Friday, May 04, 2007

हम अब हिंदी मैं लिख सकते हैं। यह बहुत मजेदार नया feature हैं। अब तो मैं होमवर्क भी यहाँ कर सकती हूँ। Ok, that's enough. I shall test this feature out now and then. This is extremely cool. I feel like a kid with a new toy.

Tuesday, March 22, 2005


That's the logo of the ZCU or the Zimbabwe Cricket Union. Looks nice, bright and cheerful, doesn't it?? Apparently it is deeply subversive...so says the secret police. The stumps could be a "M", the red ball a "D" and the green boundary rope a "C"...which makes MDC...the Movement for Democratic Change, i.e. the main opposition to Mugabe. If this whole thing sounds way too far fetched for you....umm...I agree.

Sunday, November 14, 2004

Some thoughts about 11/3

Which was, despite being my birthday, a relatively sad day as GWB was elected for a second term. Given all the hand-wringing following the US presidential elections, a number of people were quick to jump on to the 'trust the American people to be dumb enough to vote for Bush' bandwagon. I will admit that I was disappointed by the election results, and appalled by the intolerance towards gay marriage. But I don't think it's good politics (no matter where u stand on the political spectrum) to denounce your opposition as 'stupid' simply because they surprised you. Dilip D'Souza, whose book The Narmada Dammed is a fantastic summary of the issues involved, and a book I used for my Oxford thesis, has this to say about the results of the elections. I couldn't agree more.

The Best Bakery case- what's the truth

I've been following the Zaheera/Best Bakery case intermittently, and can't provide any kind of informed analysis. I'm quite clear about where my sympathies lie- both with Teesta Setalvad and with Zaheera. She's obviously really brave to have agreed to testify in the first place, and given that she's under the protection of the Gujarat police (what a joke, you assign the protection of the witness to the very same body that stood by and did nothing while the riots happened) one can only imagine the pressure she's under. What amazes me is that given that 2000 people died in Gujarat, all attention is now focussed on this one trial. What happened to the rest of the cases? What about justice for all those affected by the Gujarat riots?

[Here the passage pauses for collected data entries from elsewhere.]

Crystal record: TaNb3S8 (P-6m2)

TaNb3S8 was derived from TaW3S8 (P-6m2; itself made from WS2 by substitution) by replacing W by Nb.

How was it computed?
Structure relaxed by PBE+D3(BJ) in the program GPAW.

Computing times, on virtual CPUs of a shared server
Method | k-points | One run
PBE+D3(BJ) (GPAW) | 12×12×2 | 2.1 min on 8 CPUs
One run is the wall time to compute the 12-atom cell from scratch, at fixed geometry with those k-points, plus any analysis of its bands, orbitals and charges, which differs between methods.

The density of states is a broadened average over interpolated bands, and can be 20% or more from the value at the Fermi level itself. The orbitals' densities at the program's own Fermi level add up to more than the PBE+D3(BJ) density of states. Two such values in three are over 10% too low, and some by half. The formation energy's elemental references include the S8 molecule.

Where are the atoms?
The crystal is hexagonal (P-6m2). Its primitive cell in extended XYZ format, in Å:
12
Lattice="3.3016 0 0 -1.6508 2.8592 0 0 0 23.872" pbc="T T T"
S 0 1.906 22.309
S 1.651 0.953 16.353
S 0 1.906 1.563
S 1.651 0.953 19.479
S 0 1.906 10.367
S 1.651 0.953 4.393
S 0 1.906 13.505
S 1.651 0.953 7.519
Ta 1.651 0.953 11.936
Nb 0 1.906 17.917
Nb 1.651 0.953 0
Nb 0 1.906 5.955

What does the calculation predict?
Property | PBE+D3(BJ)
Formation energy (eV/atom) | −1.182
Volume per atom (Å³) | 18.78
Density of states within 0.4 eV of E_F (states/eV per atom) | 0.66

It has no band gap in PBE+D3(BJ), and the states at the Fermi level are mainly Nb d and S p. The tight-binding model GFN1-xTB disagrees on the volume per atom, giving 16.37 Å³.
Monoclinic Zr7NiSi8 from first principles

This crystal was built from Ti7NiSi8 (Pm; itself made from TiSi by substitution) by replacing Ti by Zr.

How was it computed?
We optimised the atoms and lattice with plane-wave r2SCAN in VASP, keeping the symmetry. We then ran LDA (GPAW) on the result. For comparison we relaxed it with PBEsol (VASP) and the machine-learned potential MACE-MPA-0.

Computing times, on virtual CPUs of a shared Intel Xeon server
Method | k-points | One run
r2SCAN (VASP) | 5×9×3 | not given
PBEsol (VASP) | 5×9×3 | not given
LDA (GPAW) | 5×9×3 | 4.3 min on 8 CPUs
rSCAN (VASP) | 5×9×3 | not given
MACE-MPA-0 | n/a | under 1 s on 1 CPU
One run is the wall time to compute the 16-atom cell from scratch, at fixed geometry with those k-points, plus any analysis of its bands, orbitals and charges, which differs between methods.

The properties listed below are for a state with no moment on Ni. The density of states is a broadened average over interpolated bands, and can be 20% or more from the value at the Fermi level itself.

Where are the atoms?
The crystal is monoclinic (Pm). Its primitive cell in extended XYZ format, in Å:
16
Lattice="6.8955 0 0.1559 0 3.7498 0 -0.1793 0 10.678" pbc="T T T"
Si 3.664 0 4.752
Si 3.164 1.875 0.839
Si 6.596 1.875 2.119
Si 0.261 0 3.426
Si 3.627 0 10.054
Si 3.122 1.875 6.216
Si 6.165 1.875 7.504
Si 0.158 0 8.713
Zr 4.617 0 2.159
Zr 2.208 1.875 3.466
Zr 5.619 1.875 4.808
Zr 1.217 0 0.672
Zr 2.176 1.875 8.736
Zr 5.57 1.875 10.212
Zr 1.007 0 6.058
Ni 4.559 0 6.939

What does the calculation predict?
Method | Formation energy (eV/atom) | Volume per atom (Å³) | Bulk modulus (GPa) | Density of states within 0.4 eV of E_F (states/eV per atom)
r2SCAN | −0.788 | 17.26 | n/a | 0.42
PBEsol | −0.839 | 16.89 | n/a | 0.45
MACE-MPA-0 | −0.792 | 17.22 | 126 | n/a
LDA | n/a | n/a | n/a | 0.46

It has no band gap in r2SCAN, and the states at the Fermi level are mainly Zr d.

What is known of its stability?
At 0 K, MACE-MPA-0 finds no imaginary vibration in a supercell of 32 atoms.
Trigonal MgHg2Zn4O7 from first principles

MgHg2Zn4O7 was derived from MgCd2Zn4O7 (R3m; itself made from ZnO by substitution) by replacing Cd by Hg.

Method
Structure relaxed by r2SCAN in our DFT code. Also run on that structure: the hybrid HSE06 (our DFT code). Relaxed separately: PBEsol (our DFT code) and the machine-learned potential MACE-MPA-0.

Computing times, on virtual CPUs of a shared AMD EPYC server
Method | k-points | One run
r2SCAN (our DFT code) | 12×12×12 | 4.7 min on 2 CPUs
r2SCAN (VASP) | 12×12×12 | not given
PBEsol (our DFT code) | 12×12×12 | 2.5 min on 2 CPUs
r2SCAN (our DFT code, second run) | 12×12×12 | 2 min on 2 CPUs
HSE03 (our DFT code) | 7×7×7 | 52 s on 12 CPUs
HSE06 (our DFT code) | 7×7×7 | 58 s on 12 CPUs
MACE-MPA-0 | n/a | under 1 s on 1 CPU
One run is the wall time to compute the 14-atom cell from scratch, at fixed geometry with those k-points, plus any analysis of its bands, orbitals and charges, which differs between methods.

Spin-orbit coupling is left out of the properties listed below, though the crystal holds Hg.

Structure
The crystal is trigonal (R3m). Its primitive cell in extended XYZ format, in Å:
14
Lattice="3.2796 0 0 -1.6398 -2.8402 0 0 1.8935 -19.752" pbc="T T T"
O 1.64 -0.947 -0.667
O 0 -1.894 -3.203
O 0 0 -6.636
O 1.64 -0.947 -9.209
O 1.64 0.947 -11.787
O 0 0 -15.227
O 1.64 -0.947 -17.799
Mg 1.64 -0.947 -2.623
Zn 1.64 -0.947 -19.746
Zn 0 0 -8.556
Zn 1.64 -0.947 -11.161
Zn 0 0 -17.147
Hg 0 -1.894 -5.425
Hg 1.64 0.947 -14.016

Mg has 4 O at 1.96 to 1.98 Å; Zn has 4 O at 1.92 to 2.01 Å; Hg has 4 O at 2.22 to 2.25 Å.

Stability
At 0 K, MACE-MPA-0 finds no imaginary vibration in a supercell of 56 atoms.

Properties
Property | Method and value
Band gap (eV) | r2SCAN gives 0.00, HSE06 gives 0.65, PBEsol gives 0.00
Formation energy (eV/atom) | r2SCAN gives −1.360, PBEsol gives −1.241
Volume per atom (Å³) | r2SCAN gives 13.14, PBEsol gives 13.08, MACE-MPA-0 gives 13.86
Bulk modulus (GPa) | MACE-MPA-0 gives 104

It has no band gap in r2SCAN.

Cubic CsKSnCl6 from first principles

The starting structure is that of Cs2TeCl6 (Fm-3m), with Te replaced by Sn and half of the Cs replaced by K in one ordered arrangement.

How was it computed?
Structure relaxed by PBE in the program GPAW. Also run on that structure: the hybrid PBE0@PBE (GPAW). Relaxed separately: the machine-learned potential MACE-MPA-0.

Computing times, on virtual CPUs of a shared server
Method | k-points | One run
PBE (GPAW) | 5×5×5 | 2.2 min on 2 CPUs
PBE0@PBE (GPAW) | 3×3×3 | 87 s on 4 CPUs
MACE-MPA-0 | n/a | under 1 s on 1 CPU
One run is the wall time to compute the 9-atom cell from scratch, at fixed geometry with those k-points, plus any analysis of its bands, orbitals and charges, which differs between methods.

Where are the atoms?
The crystal is cubic (F-43m). Its primitive cell in POSCAR format:
CsKSnCl6
1.0
0 5.2364 5.2364
5.2364 0 5.2364
5.2364 5.2364 0
Cl K Sn Cs
6 1 1 1
Direct
0.2359 0.7641 0.2359
0.7641 0.7641 0.2359
0.2359 0.2359 0.7641
0.7641 0.2359 0.7641
0.2359 0.7641 0.7641
0.7641 0.2359 0.2359
0.75 0.75 0.75
0 0 0
0.25 0.25 0.25

Sn has 6 Cl at 2.47 Å.

What does the calculation predict?
Band gap (eV): PBE gives 2.57, PBE0@PBE gives 4.63
Formation energy (eV/atom): PBE gives −1.540, MACE-MPA-0 gives −1.620
Volume per atom (Å³): PBE gives 31.91, MACE-MPA-0 gives 32.25
Bulk modulus (GPa): PBE gives 10, MACE-MPA-0 gives 7
Harmonic-mean electron mass (m_e): PBE gives 0.591
Shear modulus (GPa): PBE gives 4, MACE-MPA-0 gives 5
Debye temperature from elasticity (K): PBE gives 125, MACE-MPA-0 gives 133
Highest TO phonon at Γ (cm⁻¹): PBE gives 286, MACE-MPA-0 gives 289

In PBE the gap is direct; the valence edge is mainly Cl p; the conduction edge is mainly Sn s and Cl p.

What is known of its stability?
At 0 K, PBE finds a vibration that is very soft or unstable.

Computed properties of NiAuCuIn (P42/mmc)

NiAuCuIn was built from NiAuCuIn (F-43m) by rearranging the Ni and Cu atoms into a pattern of space group P42/mmc.

r2SCAN: meta-GGA DFT (our DFT code), gave the structure
HSE06: hybrid DFT (our DFT code), at the r2SCAN geometry
MACE-MPA-0: machine-learned potential, relaxed for itself

Computing times, on virtual CPUs of a shared AMD EPYC server
Method | k-points | One run
r2SCAN (our DFT code) | 9×9×6 | 65 s on 1 CPU
r2SCAN (VASP) | 9×9×6 | not given
mBEEF (VASP) | 9×9×6 | not given
r2SCAN (our DFT code, second run) | 9×9×6 | 40 s on 1 CPU
HSE06 (our DFT code) | 9×9×6 | 49 s on 12 CPUs
MACE-MPA-0 | n/a | under 1 s on 1 CPU
PBEsol+DMFT (w2dynamics) | 8×8×6 | not given
One run is the wall time to compute the 8-atom cell from scratch, at fixed geometry with those k-points, plus any analysis of its bands, orbitals and charges, which differs between methods. DMFT's k-points and times are for primitive cells, which can have fewer atoms, and one run covers its bands and all the iterations of its loop.

A machine-learned potential finds that this structure, once disturbed, distorts and gains at least 8 meV per atom. The properties listed below are for a state with no moment on Ni. HSE06 tends to make a metal's bands too wide and its moments too large, so a GGA is often nearer to measurement. The density of states is a broadened average over interpolated bands, and can be 20% or more from the value at the Fermi level itself.

Property | Method and value
Formation energy (eV/atom) | r2SCAN gives −0.078, MACE-MPA-0 gives −0.073
Volume per atom (Å³) | r2SCAN gives 14.79, MACE-MPA-0 gives 15.29
Bulk modulus (GPa) | MACE-MPA-0 gives 131
Density of states within 0.4 eV of E_F (states/eV per atom) | r2SCAN gives 0.39, HSE06 gives 0.29

It has no band gap in r2SCAN. It has none in HSE06 either. Dynamical mean-field theory (PBEsol+DMFT in w2dynamics; U = 8.5 eV and J = 0.93 eV on Ni d) describes the paramagnet at 600 K. Such results depend on U and J. The paramagnet is a Fermi liquid. It has a mass enhancement of 1.3 and no large unscreened d moment.

At 0 K, MACE-MPA-0 finds it unstable, with imaginary vibration in a supercell of 64 atoms (down to 39i cm⁻¹).

data_NiAuCuIn
_symmetry_space_group_name_H-M 'P42/mmc'
_symmetry_Int_Tables_number 131
_cell_length_a 4.245
_cell_length_b 4.245
_cell_length_c 6.564
_cell_angle_alpha 90
_cell_angle_beta 90
_cell_angle_gamma 90
loop_
_atom_site_label
_atom_site_fract_x
_atom_site_fract_y
_atom_site_fract_z
Ni1 0 0 0.25
Cu1 0.5 0.5 0.25
In1 0.5 0 0
Au1 0 0.5 0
Crystal record: VNb3 (P4/mmm)

VNb3 was built from VW3 (P4/mmm) by replacing W by Nb.

The geometry is from r2SCAN (our DFT code, 500 eV cutoff) under symmetry constraints. Values from PBEsol (our DFT code) follow a separate relaxation.

Computing times, on virtual CPUs of a shared AMD EPYC server
Method | k-points | One run
r2SCAN (our DFT code) | 9×9×13 | 29 s on 1 CPU
PBEsol (our DFT code) | 9×9×13 | 21 s on 1 CPU
MS2 (VASP) | 9×9×13 | not given
HSE06 (our DFT code) | 7×7×11 | 28 s on 4 CPUs
HSE12 (our DFT code) | 7×7×11 | 30 s on 4 CPUs
One run is the wall time to compute the 4-atom cell from scratch, at fixed geometry with those k-points, plus any analysis of its bands, orbitals and charges, which differs between methods.

The plasma energy is the unscreened one, from the bands' slopes on the Fermi surface, which was sampled on a fine grid of its own, and not on the k-mesh. It is not the plasmon's energy, which is shifted by transitions between bands. Among metals that have been measured, Drude fits to optical data mostly come within 10% of such values for simple and noble metals. They are up to about 40% lower for transition metals and their compounds, and lower still for strongly correlated ones. The mean over directions is a root mean square. The resistivity is only the part that phonons cause in a perfect, ordered crystal, by the Boltzmann equation with harmonic phonons and no thermal expansion. In tests, half of 74 compounds measured 1.1 to 2 times r2SCAN's value, or 1.2 to 2.1 times PBEsol's, in part from their defects. A quarter measured more, carbides often several times as much, and a few about a third less than was computed. With a mean free path under about 3 nm a real metal's resistivity begins to saturate. That is left out, and may be why PBEsol puts titanium's and vanadium's about 25% high. The mean over directions is the inverse of the mean conductivity, and is near a polycrystal's value.

Formation energy (eV/atom): r2SCAN gives 0.056, PBEsol gives 0.052
Volume per atom (Å³): r2SCAN gives 16.91, PBEsol gives 16.45
Resistivity from phonons at 300 K (mean over directions), in μΩ cm: PBEsol gives 26.41
Drude plasma energy (mean over directions), in eV: r2SCAN gives 8.04, PBEsol gives 8.11

It has no band gap in r2SCAN, and the states at the Fermi level are mainly Nb d and V d. It has none in HSE06 or HSE12 either.

At 0 K, r2SCAN finds an imaginary vibration in a supercell of 720 atoms, which may only come from too few k-points, though PBEsol finds no imaginary vibration in a supercell of 144 atoms. In r2SCAN it is unstable against its elements.

The crystal is tetragonal (P4/mmm). Its primitive cell in fractional coordinates:
a, b, c = 4.564, 4.564, 3.247 Å; α, β, γ = 90°, 90°, 90°
V 0 0 0
Nb 0.5 0.5 0
Nb 0 0.5 0.5
Nb 0.5 0 0.5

Ni2Cu4Al (C2/m)

Ni2Cu4Al was derived from Co2Cu4Al (C2/m; itself made from Cu by substitution) by replacing Co by Ni.

We optimised the atoms and lattice with plane-wave PBEsol in VASP, keeping the symmetry.

Computing times, on virtual CPUs of a shared Intel Xeon server
Method | k-points | One run
PBEsol (VASP) | 14×14×7 | 1.9 min on 8 CPUs
r2SCAN (VASP) | 14×14×7 | 8.4 min on 8 CPUs
One run is the wall time to compute the 7-atom cell from scratch, at fixed geometry with those k-points, plus any analysis of its bands, orbitals and charges, which differs between methods.

The properties listed below are for a state with no moment on Ni. The density of states is a broadened average over interpolated bands, and can be 20% or more from the value at the Fermi level itself.

Property | PBEsol
Formation energy (eV/atom) | −0.145
Volume per atom (Å³) | 11.36
Density of states at E_F (states/eV per atom) | 0.48

It has no band gap in PBEsol. The machine-learned potential SevenNet-l3i5 has no result, as it relaxes the parent to another structure.

{"space_group": "C2/m (No. 12)", "abc_angstrom": [10.465, 2.611, 6.198], "angles": [90, 110.08, 90], "sites": [["Al", "2d", 0, 0.5, 0.5], ["Ni", "4i", 0.2097, 0, 0.6344], ["Cu", "4i", 0.0756, 0, 0.2101], ["Cu", "4i", 0.3555, 0, 0.0729]]}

Computed properties of HfVSi (F-43m)

HfVSi was modelled from HfCoSi (F-43m; itself made from CoSi2 by substitution) by replacing Co by V.

How was it computed?
PBE: plane-wave DFT (VASP), gave the structure
PET-OMat-S: machine-learned potential, relaxed for itself

Computing times, on virtual CPUs of a shared server
Method | k-points | One run
PBE (VASP) | 12×12×12 | 2.6 min on 1 CPU
r2SCAN+rVV10 (VASP) | 12×12×12 | 15 min on 2 CPUs
PET-OMat-S | n/a | under 1 s on 1 CPU
One run is the wall time to compute the 3-atom cell from scratch, at fixed geometry with those k-points, plus any analysis of its bands, orbitals and charges, which differs between methods.

A machine-learned potential finds that this structure, once disturbed, distorts and gains at least 996 meV per atom. The plasma energy is the unscreened one, from the bands' slopes on the Fermi surface, which was sampled on a fine grid of its own, and not on the k-mesh. It is not the plasmon's energy, which is shifted by transitions between bands. Among metals that have been measured, Drude fits to optical data mostly come within 10% of such values for simple and noble metals. They are up to about 40% lower for transition metals and their compounds, and lower still for strongly correlated ones. Spin-orbit coupling can matter with Hf: in tests on metals with 5d elements, it lowered the plasma energy by 5% typically and 17% at most. Bulk HfVSi was computed with parallel spins. At its relaxed geometry under PBE, the lower of two antiparallel starts ends about 70 meV per magnetic atom higher, and no other order was tried.

What does the calculation predict?
Formation energy (eV/atom): PBE gives 0.364, PET-OMat-S gives 0.383
Spin moment per atom (μB): PBE gives 1.27
Volume per atom (Å³): PBE gives 19.47, PET-OMat-S gives 19.03
Drude plasma energy (mean over directions), in eV: PBE gives 4.28

It has no band gap in PBE, and the states at the Fermi level are mainly V d and Hf d. r2SCAN+rVV10 in the program VASP disagrees on the spin moment per atom, giving 1.62 μB.

What is known of its stability?
At 0 K, PBE finds no imaginary vibration at the zone centre, though PET-OMat-S finds it unstable, with imaginary vibration in a supercell of 24 atoms (down to 93i cm⁻¹). In PBE it is unstable against its elements.

Where are the atoms?
The crystal is cubic (F-43m). Its primitive cell in JSON:
{"lattice_angstrom": [[0.0, 3.0794, 3.0794], [3.0794, 0.0, 3.0794], [3.0794, 3.0794, 0.0]], "species": ["Si", "V", "Hf"], "fractional": [[0.75, 0.75, 0.75], [0.0, 0.0, 0.0], [0.25, 0.25, 0.25]]}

Trying to get back to this blog

I've seriously neglected this because I've realised it's really hard to follow politics from so far away. But what I'm going to do is I'll post (from my other blog) as well as some other newer posts, about things, usually political that interest me. If I do write/read anything about Indian politics that I think I need to write down, I'll also use this blog. Sorry for the absence but grad school is a killer.

Friday, July 02, 2004

9/11 documentary

In my post exam lethargy I borrowed a DVD from the county library called "9/11- A filmmaker's commemorative DVD". Not really sure what to expect I sat down to watch it yesterday and was completely blown away. Let me be honest, it's not a great documentary in that it's not brilliantly made. But the sheer power of the raw footage on display is enough to overcome that. It's been a few years since 9/11, some of the goodwill generated for the US of A on that day has dissipated and many in India have argued: look, we have our own disasters and own tragedies. We don't make the fuss that you guys do. Move on with your lives.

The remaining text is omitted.